In an economic climate that hasn't been kind to many gift categories, consumer food gifts grew by 9.6%, to $14.9 billion, between 2007 and 2009, according to a new "Food Gifting in the U.S." report from Packaged Facts.
In comparison, total consumer gift purchases rose by 7.4%, to $112.9 billion, during the same two-year period. However, total 2009 sales of gift cards slipped 3.4%, and while per-person total gift expenditures rose between 2006 and 2008, spending declined in all gift categories but household supplies, small appliances, transportation and education.
The food-gift trend was the reverse: Per-person spending declined between '06 and '08, but rose substantially last year and is expected to rise again in 2010. Packaged Facts projects that healthy growth across all food-gifting channels will drive sales to more than $21 billion by 2014.
Meanwhile, corporate food gift-giving increased 3.8%, to $2.7 billion, between 2007 and 2009. Total corporate gift-giving, which is a mature market that grows slightly each year, rose just 1.3% (to $8.1 billion) during the period.
Specialty foods -- meaning gift-packaged foods other than chocolate/candy -- are driving food gifting's growth (although gift chocolates sales have also increased, to a lesser degree), according to the report.
"Specialty foods are the main component of food gifts and baskets because people want to give gifts that are unique, personal, indulgent, convenient and fun," as well as likely to be used by the recipient, points out Packaged Facts publisher Don Montuori. "And for many consumers, buying specialty foods during a recession is an affordable luxury that meets their criteria for an 'ideal' gift for others, or even themselves" -- explaining why food gifts have historically done well during tough economic times.
Continuing consumer interest in organic, natural and gourmet foods, as well as more sales of "healthy" gift baskets, are also fueling specialty food gift purchases.
Supporting the market opportunity for quality, healthy food gift items, Packaged Facts consumer research conducted in May/June of this year found that 53% of adults are interested in high-quality foods and 30% say they want healthy products -- both of which represent increases in interest compared with PF's 2007 survey. This suggests that there's a clear market for better and healthier food gift items, the report points out.

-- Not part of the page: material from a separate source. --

Computed values

With LAK, we obtain for NaCl-type zirconium monoarsenide (relaxed using the r2SCAN functional) (remark: the lattice has imaginary phonons at 295 K in one or more functionals) a ballistic-limit conductance per cross-sectional area, current crossing the (001) plane of 0.638 ×10¹⁵ S/m², a ballistic-limit conductance per cross-sectional area, current crossing the (110) plane of 0.731 ×10¹⁵ S/m² and a ballistic-limit conductance per cross-sectional area, current crossing the (111) plane of 0.775 ×10¹⁵ S/m².
With ωB97X-D3(BJ), we obtain for gaseous benzotriazole⁺ (doublet, cation of: benzotriazole) a C-H bond distance of 1.093 Å, a shortest C–C bond distance of 1.367 Å, a longest C–C bond distance of 1.440 Å, a shortest carbon–nitrogen bond length of 1.317 Å, a longest C–N bond length of 1.410 Å and a N-H bond distance of 1.014 Å.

Consumers also like the convenience of food gifting. For example, 74% of 2010 survey respondents said that they like being able to purchase specialty food gifts online. However, while online food gift retailers account for about a third of the market last year, brick-and-mortar retailers still had a nearly 50% share (and mass merchandisers have the lion's share among those traditional retailers). Purchases through direct marketers make up the rest of the market.